## Task prompt
In the listing below, find each line with the string "glass" and report it.

## Record set
◆ ◆ ◆ ◆ ◆ ◆ ◆

AuLiTe$_{4}$ (gold lithium telluride) (P2/c, no. 13), (010) surface plane, 13.1 Å thick
functional: PBE
valence band maximum below the vacuum level: 4.17 eV

Cd2HgZn2S5 (R3m), (11-20) surface, 8.0 Å film
functional: LDA
valence band maximum below the vacuum level: 6.10 eV

cadmoselite (cadmium selenide), (11$\bar{2}$0) surface plane, 6.4 Å thick
functional: PBE
valence band maximum below the vacuum level: 5.81 eV
lab value: CdSe (wurtzite, P63mc): ionisation energy = 6.62 eV (photothreshold)

B2CSe (R3m), sheet, 2 layers
functional: LAK
valence band maximum below the vacuum level: 4.00 eV

InGaS$_{2}$ (indium gallium sulfide) (P6$_{3}$mc, no. 186), two-dimensional crystal, number of layers: 2
functional: r2SCAN+D3(BJ)
remark: doubtful
valence band maximum below the vacuum level: 6.67 eV

CaCdAsBr (P$\bar{6}$m2, no. 187), (11$\bar{2}$0) surface plane, 4.8 Å thick
functional: HSE06
valence band maximum below the vacuum level: 5.32 eV

chalcopyrite AgGaS2 (I-42d), (110) surface, 8.2 Å film
functional: LDA
valence band maximum below the vacuum level: 6.19 eV

AlAs, (110) film, about 14 Å thick
functional: r2SCAN
valence band maximum below the vacuum level: 5.64 eV

Sb$_{4}$S$_{3}$Te$_{3}$ (Cm, no. 8), two-dimensional crystal, layer number N = 1
functional: r2SCAN+D3(BJ)-ATM
remark: doubtful
valence band maximum below the vacuum level: 5.94 eV

wurtzite MgO (P63mc), (10-10) surface, 14.3 Å film
functional: HSE06
valence band maximum below the vacuum level: 6.55 eV
lab value: MgO (Fm-3m): ionisation energy = 6.7 eV (MIES)

Cu$_{3}$BrI$_{2}$ (Imm2, no. 44), (100) surface plane, 6.3 Å thick
functional: PW91
valence band maximum below the vacuum level: 4.57 eV

yellow thallium(I) iodide, two-dimensional crystal, layer number N = 1
functional: HSE06@PBE
valence band maximum below the vacuum level: 5.69 eV
lab value: TlI (Cmcm): ionisation energy = 5.6 eV (photoelectric emission)

silica (I4$_{1}$/amd, no. 141), (100) surface plane, 3.5 Å thick
functional: PBE
valence band maximum below the vacuum level: 8.07 eV
lab value: SiO2 (amorphous): ionisation energy = 9.4 eV

GaAlAs$_{2}$ (gallium aluminum arsenide), thin (11$\bar{2}$0)-oriented layer, roughly 10 Å in thickness, a {110} face of the cubic parent, outermost arsenic substituted with phosphorus
functional: PBE
valence band maximum below the vacuum level: 5.27 eV

Pb$_{2}$SSe (P3m1, no. 156), (11$\bar{2}$0) surface plane, 10.1 Å thick
functional: PBEsol
valence band maximum below the vacuum level: 4.44 eV

α-magnesium chloride (R$\bar{3}$m, no. 166), two-dimensional crystal, layer number N = 1
functional: PBE+D3(BJ)
valence band maximum below the vacuum level: 8.23 eV

SnGeS$_{2}$, two-dimensional crystal
functional: LDA
valence band maximum below the vacuum level: 4.98 eV

Mg$_{5}$Se$_{2}$Te$_{3}$ (C2/m, no. 12), (100) surface plane, 18.3 Å thick
functional: PBE0@PBE
valence band maximum below the vacuum level: 5.99 eV

In3Ga3S3TeSe2, sheet
functional: LAK
remark: doubtful
valence band maximum below the vacuum level: 5.96 eV

Ga3PAs2 (Imm2), (010) surface, 5.9 Å film
functional: HSE06@PBE
valence band maximum below the vacuum level: 5.55 eV

rock-salt NaF (Fm-3m), (001) surface, 4.7 Å film
functional: PBEsol
valence band maximum below the vacuum level: 6.76 eV

SnSiO4 (P21/c), (010) surface, 9.1 Å film
functional: PBEsol
valence band maximum below the vacuum level: 7.81 eV

zinc-blende GaN (F-43m), (110) surface, 6.4 Å film
functional: LDA
valence band maximum below the vacuum level: 6.10 eV
lab value: GaN (P63mc): ionisation energy = 7.5 eV (p-type; sum of electron affinity and band gap)

ilmenite-type lithium niobate, (11$\bar{2}$0) surface plane, 5.2 Å thick
functional: HSE06@PBE
valence band maximum below the vacuum level: 8.30 eV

DFT results

Crystal  Space group  Functional  m*<sub>DOS</sub> (electrons) [mₑ]  Effective density of states in the conduction band at 300 K [per cm³]  Energy distance from the lowest conduction band to the next [eV]  Effective mass of a hole (m*<sub>h</sub>) [mₑ]  m*<sub>DOS</sub>,h [mₑ]  Valence band effective density of states N<sub>v</sub> at 300 K [per cm³]
KErMo<sub>2</sub>O<sub>8</sub>  Pbcn, orthorhombic  r2SCAN  4.2  2.1e+20  0.00  3.6  6.4  4.1e+20
YAgP<sub>2</sub>S<sub>6</sub>  P-31c, trigonal  r2SCAN+rVV10  5.0  2.8e+20  0.00  2.7  6.9  4.6e+20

Simulation summary

We ran DFT-HSE06 on AlPbO3 (space group P-31m) (+1% uniaxial strain along [11-20], other dimensions held) and found that its calculated energy gap is 1.35 eV. When NaBiTe2 (space group R3m) (on the lattice of InBiTe2) is calculated with DFT-HSE06, the calculated energy gap is 1.42 eV.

Calculated properties

tetragonal Ti₅Se₄ (space group I4/m, tetragonal), chromium incorporated on the titanium sublattice (7-fold site), 1 in every 15 substituted by PET-OMat-S (machine-learned potential) => substitution energy 1.62 eV
HfWN (space group P3m1), (11-20) surface, 6.2 Å film by r2SCAN+D3(BJ) => density of states N(E) averaged over approximately EF ± 0.2 eV 0.466 states/eV per atom
Ti8SnGeN4O2 (space group Imm2) by hybrid DFT (HSE06) => calculated energy band gap 0.00 eV
Rb2NaMnO4 (space group P21/m), (010) surface, 5.9 Å film by DFT (PBEsol) => surface energy σ 0.31 J/m²
trigonal LaAu₂ZnGa₂ (space group P3̄m1, trigonal) by HSEsol => density of states N(E) averaged over approximately EF ± 0.2 eV 0.384 states/eV per atom
monoclinic Sn₂S₃ (space group P2₁/m, monoclinic), 2D sheet, 2 monolayers by rSCAN => electron affinity (EA) 4.72 eV; vs lab value: Sn2S3 (Pnma): electron affinity = 3.56 eV (single crystal, 300 K, XPS and IPES)
tetragonal LaCuAlSi₂ (space group I4̄m2, tetragonal) by HSEsol => calculated energy band gap 0.00 eV
CdZn5S2Se4 (space group P3m1), neutral Cd-on-Zn antisite (site 4 of 5), 36-atom cell, from the pure elements by MACE-MPA-0 (machine-learned potential) => E_f 0.34 eV
tetragonal V₂Pd₃ (space group I4/mmm, tetragonal) by MACE-MPA-0 (machine-learned potential) => lowest optical-branch frequency at the BZ center (negative for an imaginary mode) 78.06 1/cm
monoclinic ordered Zn₀.₇₅Hg₀.₂₅S₀.₂₅Se₀.₇₅ (space group Pm, monoclinic) by MACE-MPA-0 (machine-learned potential) => bulk modulus 54 GPa
hexagonal CaLa₃Te₄ (space group P6₃/mmc, hexagonal), selenium incorporated on the tellurium sublattice (next to 3 Ca and 3 La), dopant: Se, 3.12% by DFT (PBEsol) => density of states N(E) averaged over approximately EF ± 0.4 eV 0.594 states/eV per atom
monoclinic Li₂AlPt₃Pd₆ (space group C2/m, monoclinic) by DFT (PBEsol) => heat of formation -0.41 eV/atom
trigonal Pd₃Ni₃GeSi₂ (space group P31m, trigonal) by vdW-DF => density of states N(E) averaged over approximately EF ± 0.4 eV 0.278 states/eV per atom
monoclinic ordered YTa₀.₅Nb₀.₅O₄ (space group C2, monoclinic) by DFT (r2SCAN) => harmonic average of the effective mass of holes over crystal directions 1.823 m₀
Bi2SeO6 (space group Ccce), (110) surface, 8.0 Å film by hybrid DFT (HSE06) => surface energy σ 0.15 J/m²
cubic HfRuFeGa (space group F4̄3m, cubic) by HISS => calculated energy band gap 0.00 eV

First-principles data

Compound & Symmetry & System & Functional & Remark & Result & lab value \\
\hline
Ba$_{2}$Mg$_{3}$Al & R$\bar{3}$m & - & r2SCAN & - & electrical resistivity at 300 K 64.7 uOhm cm & - \\
Ga$_{2}$SeTe$_{2}$ & R$\bar{3}$m & on the lattice of Sb2SeTe2 & rVV10 & - & average DOS within approximately ±0.2 eV of the Fermi level 0.621 states/eV per atom & - \\
Hf$_{2}$PtSe$_{3}$Te$_{3}$ & Cm & -2% uniaxial strain along [010] & LDA & doubtful: the gap is so narrow that the bands may be crossed or inverted & computed VBM–CBM gap 0.11 eV & - \\
Ga$_{2}$BAlN$_{3}$Sb & Pm & - & r2SCAN & - & average distance from the Sb site to its 2 nearest neighbors 2.244 Å & - \\
VWRhPt & Pmmm & +3% shear strain between [100] and [001] & PBEsol & without LO-TO splitting & ω$_{max}$(Γ) 252 cm^-1 & - \\
Y$_{10}$PN & P2/m & - & AM05 & - & computed VBM–CBM gap 0.00 eV & - \\
Cs$_{2}$InCl$_{5}$ & I4mm & - & r2SCAN+D4 & - & minimum optical phonon frequency ω$_{min}$ at the Γ point (imaginary modes negative) 31.34 cm^-1; average electronic part of the relative permittivity 2.524; directionally averaged long-wavelength refractive index 1.589; Δn (n$_{e}$ − n$_{o}$) -0.036 & - \\
Ca2IrNiO6 & I4/m & - & PBEsol & - & average DOS within approximately ±0.2 eV of the Fermi level 0.543 states/eV per atom; spin polarization around the Fermi energy -37.36 %; largest atomic spin magnetic moment 0.718 μB & - \\
rutile SnO2 & P42/mnm & +1.5% biaxial strain in the (100) plane & PET-OMat-S+D3(BJ) (machine-learned potential) & - & volume 12.5 Å3/atom & unstrained SnO2 (P42/mnm): volume = 11.91 Å³/atom (diffraction) \\
Hf$_{4}$ZrS$_{9}$Te & P3m1 & -1.5% uniaxial strain along [11-20] & HSE06+D3(BJ) & - & computed VBM–CBM gap 0.00 eV & - \\
MgZnCd2S2Se2 & Pm & - & SCAN+rVV10 & - & hole effective mass (harmonic mean over directions) 0.384 m_0; alloy formation enthalpy from the Pm parent compounds MgCd$_{3}$S$_{2}$Se$_{2}$ and MgZn$_{3}$S$_{2}$Se$_{2}$ 13.72 meV per atom & - \\
RuCu3 & Cmmm & - & BEEF-vdW & - & minimum optical phonon frequency ω$_{min}$ at the Γ point (imaginary modes negative) 77.89 cm^-1 & - \\
HfS (hafnium monosulfide) & P6$_{3}$/mmc & on the lattice of TiS & PBEsol & - & nearest-neighbor distance averaged over all atoms 2.448 Å; average distance from the Hf site to its 6 nearest neighbors 2.448 Å & - \\
HfSnO$_{4}$ & I4$_{1}$/amd & - & r2SCAN+D3(BJ)-ATM & - & average electronic part of the relative permittivity 4.426; directionally averaged long-wavelength refractive index 2.104; Δn (n$_{e}$ − n$_{o}$) 0.179 & - \\
Cd2Si2P3Sb & C2 & - & HSE06 & - & computed E$_{g}$^dir 1.487 eV; hole effective mass (harmonic mean over directions) 0.224 m_0 & - \\
Cu2GaScTe4 & I-4 & - & r2SCAN & - & computed VBM–CBM gap 0.90 eV & - \\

Crystal	Space group	Case	Theory	Remark	Formation energy E_f [eV]
RhPtGe	F-43m	neutral Pt vacancy, 24-atom cell, from the pure elements	r2SCAN-L	doubtful: it includes the strain energy of another functional's geometry	1.32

LaY2Lu3O9 [Cm] / MACE-MPA-0 (machine-learned potential) (remark: without LO-TO splitting) / highest optical phonon frequency at Γ: 590 1/cm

Simulation summary

compound, space group, method, remark, result
Zr6P2S, C2/m, r2SCAN, "metallic, and in good metals electrons carry most of the heat", "ratio of bulk to shear moduli (K/G) 1.98; speed of longitudinal sound waves 6.01 km/s; transverse acoustic velocity 3.30 km/s; average elastic wave velocity v_m 3.68 km/s; Debye temperature 407 K; κ_L,min 0.97 W m-1 K-1"
Li4MnBr6F, F-43m, r2SCAN+U+rVV10, -, magnetic moment 0.3 Bohr magnetons per atom
TiCuSn, I4/mmm, r2SCAN, -, n(Sn 5p) per atom summed over filled states 3.2; E_F-referenced center of mass of the occupied Sn 5p partial DOS -3.10 eV
Fr2RbVF6, R-3m, HSE06, -, max. abs. magnetic moment per V atom (within atomic spheres) 1.55 Bohr magnetons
Compound, Space group, Method, Electronic DOS in a window of about ±0.2 eV centered on the Fermi energy [states/eV per atom]
Ti₂Se₃, "P2₁/m, no. 11", r2SCAN+D3(BJ), 0.443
Crystal & Symmetry & Functional & Enthalpy of mixing ΔH$_{mix}$ from the R$\bar{3}$m end members Mn$_2$BiS and Mn$_2$BiSe [meV per atom] & ν$_{VRH}$ & Longitudinal wave speed c$_L$ in a polycrystal [km/s] & Polycrystalline shear wave velocity [km/s] & θ$_D$ from elastic constants [K] \\
\hline
Mn6Bi3SeS2 & C2/m & DFT (PBEsol) & -2.851 & 0.265 & 3.718 & 2.103 & 266.1 \\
DFT results

1. a free-standing (001) film of 6 cation layers cut from antipolar orthorhombic (Pbca) Hf0.5Zr0.5O2, indexed on a 10.0 × 5.2 × 5.1 Å cell, Hf and Zr in alternate planes, at -1.5% biaxial strain, bare: r2SCAN+rVV10 (remark: not checked against measurements) in-plane stress along the cell's 5.16 Å edge (of the equally strained bulk crystal, positive if tensile) -8.44 GPa, in-plane stress perpendicular to the cell's 5.16 Å edge (of the equally strained bulk crystal, positive if tensile) -7.07 GPa, in-plane shear stress magnitude along the cell's 5.16 Å edge (of the equally strained bulk crystal) 0.01 GPa, surface stress along the cell's 5.16 Å edge (positive if tensile) -0.69 N/m, surface stress perpendicular to the cell's 5.16 Å edge (positive if tensile) 2.29 N/m, magnitude of the shear surface stress along the cell's 5.16 Å edge 0.01 N/m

Ca-substituted wurtzite ZnO (8.33% cation-site substitution), zero pressure, one Zn44Ca4O48 SQS, single-domain state | DFT (r2SCAN) (remark: not checked against measurements) | piezoelectric constant e33: 1.43 C/m² | piezoelectric constant e31: -0.63 C/m² | piezoelectric constant e15: -0.47 C/m² | piezoelectric constant e31,f of a clamped film: -1.48 C/m²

Within DFT-HSE06, an O vacancy with added H near the interface of amorphous HfO2 on amorphous InGaZnO4 (1.9 Å into the amorphous HfO2 from interface 1) (remark: one site in one model; the passivant doesn't stay bonded at the defect) is found to have a net spin moment, q = +3 of 0.00 μ_B, a length of the shortest bond formed by the H atom, with O, charge state +3 of 1.002 angstrom and an IAO-based partial atomic charge on H at total charge +3 of 0.35 e.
Simulation summary

NiAl(110)/Pb-terminated PbTiO3(100) (tetragonal perovskite type) by r2SCAN+rVV10 (remark: this method failed its lab check) => work of separation 0.77 J/m², work of adhesion (at most twice the metal's surface energy) 0.77 J/m², contact angle 128 degrees
Ge/Al0.5Ga0.5As0.5625P0.4375 on Ge(110) by HSE06 + SOC => hole barrier from the first layer into the second 1.072 eV, calculated first layer's gap 0.716 eV, calculated second layer's gap 1.972 eV
cubic Si(110) with a cubic GaP(110) overlayer, coincidence cell 2 by r2SCAN+rVV10 with HSE06 band edges (remark: this method missed its lab check) => valence offset (film less substrate) -0.42 eV, conduction offset (film less substrate) 0.68 eV [experiment: the interface of Si with GaP: valence band offset = 0.8 eV (Si's edge is the higher, photoemission), conduction band offset = 0.33 eV (GaP's edge is the higher, (110) face, amorphous or crystalline Si on GaP(110), photoemission)]
P-4m2 CdZnTe2(112) [zincblende (110)] on P21/m ZrS3(001) by r2SCAN+rVV10 => work of separation 0.22 J/m², shortest distance across 3.75 Å, interface dipole 0.03 eV
rhombohedral MoS2(0001) grown on hexagonal Al5C3N(0001) by r2SCAN+rVV10 => work of separation 0.78 J/m², shortest distance across 2.59 Å, interface dipole 0.95 eV
amorphous Ta0.7Y0.3O2.2 on 4H-SiC by dielectric-dependent PBE0 (remark: a learned potential made the glass) => calculated insulator gap 5.856 eV
cubic MgAg(111) grown on rhombohedral Al2O3(0001) by r2SCAN+rVV10 => shortest distance across 2.18 Å, interface dipole 0.37 eV
a-Zr0.6Ti0.4O2 gate dielectric on GaN by r2SCAN with hybrid band edges (remark: a learned potential made the glass) => hole barrier 1.03 eV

Simulation summary

Formula	Case	Functional	Remark	¹⁷O quadrupolar coupling constant C_Q [MHz]
low-density non-crystalline InGaZnO₄ (mass density 5.24 g/cm³)	O atom (bonded to 2 In, 1 Ga and 1 Zn; 3.79 Å from the defect) at interstitial H (charge -1; as a hydroxyl; nearest metals Ga at 2.4 Å, Zn at 2.5 Å, Zn at 2.5 Å, In at 2.6 Å and In at 3.1 Å)	HSE06 on r²SCAN geometries	such values missed their lab check; a learned potential made the glass; metals trap two of the electrons, and in HSE06 such forms are almost never as stable as charge +1; includes a lasting rearrangement of the glass	3.16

◆ ◆ ◆ ◆ ◆ ◆ ◆

## Answer box
amorphous Ta0.7Y0.3O2.2 on 4H-SiC by dielectric-dependent PBE0 (remark: a learned potential made the glass) => calculated insulator gap 5.856 eV
a-Zr0.6Ti0.4O2 gate dielectric on GaN by r2SCAN with hybrid band edges (remark: a learned potential made the glass) => hole barrier 1.03 eV
low-density non-crystalline InGaZnO₄ (mass density 5.24 g/cm³)	O atom (bonded to 2 In, 1 Ga and 1 Zn; 3.79 Å from the defect) at interstitial H (charge -1; as a hydroxyl; nearest metals Ga at 2.4 Å, Zn at 2.5 Å, Zn at 2.5 Å, In at 2.6 Å and In at 3.1 Å)	HSE06 on r²SCAN geometries	such values missed their lab check; a learned potential made the glass; metals trap two of the electrons, and in HSE06 such forms are almost never as stable as charge +1; includes a lasting rearrangement of the glass	3.16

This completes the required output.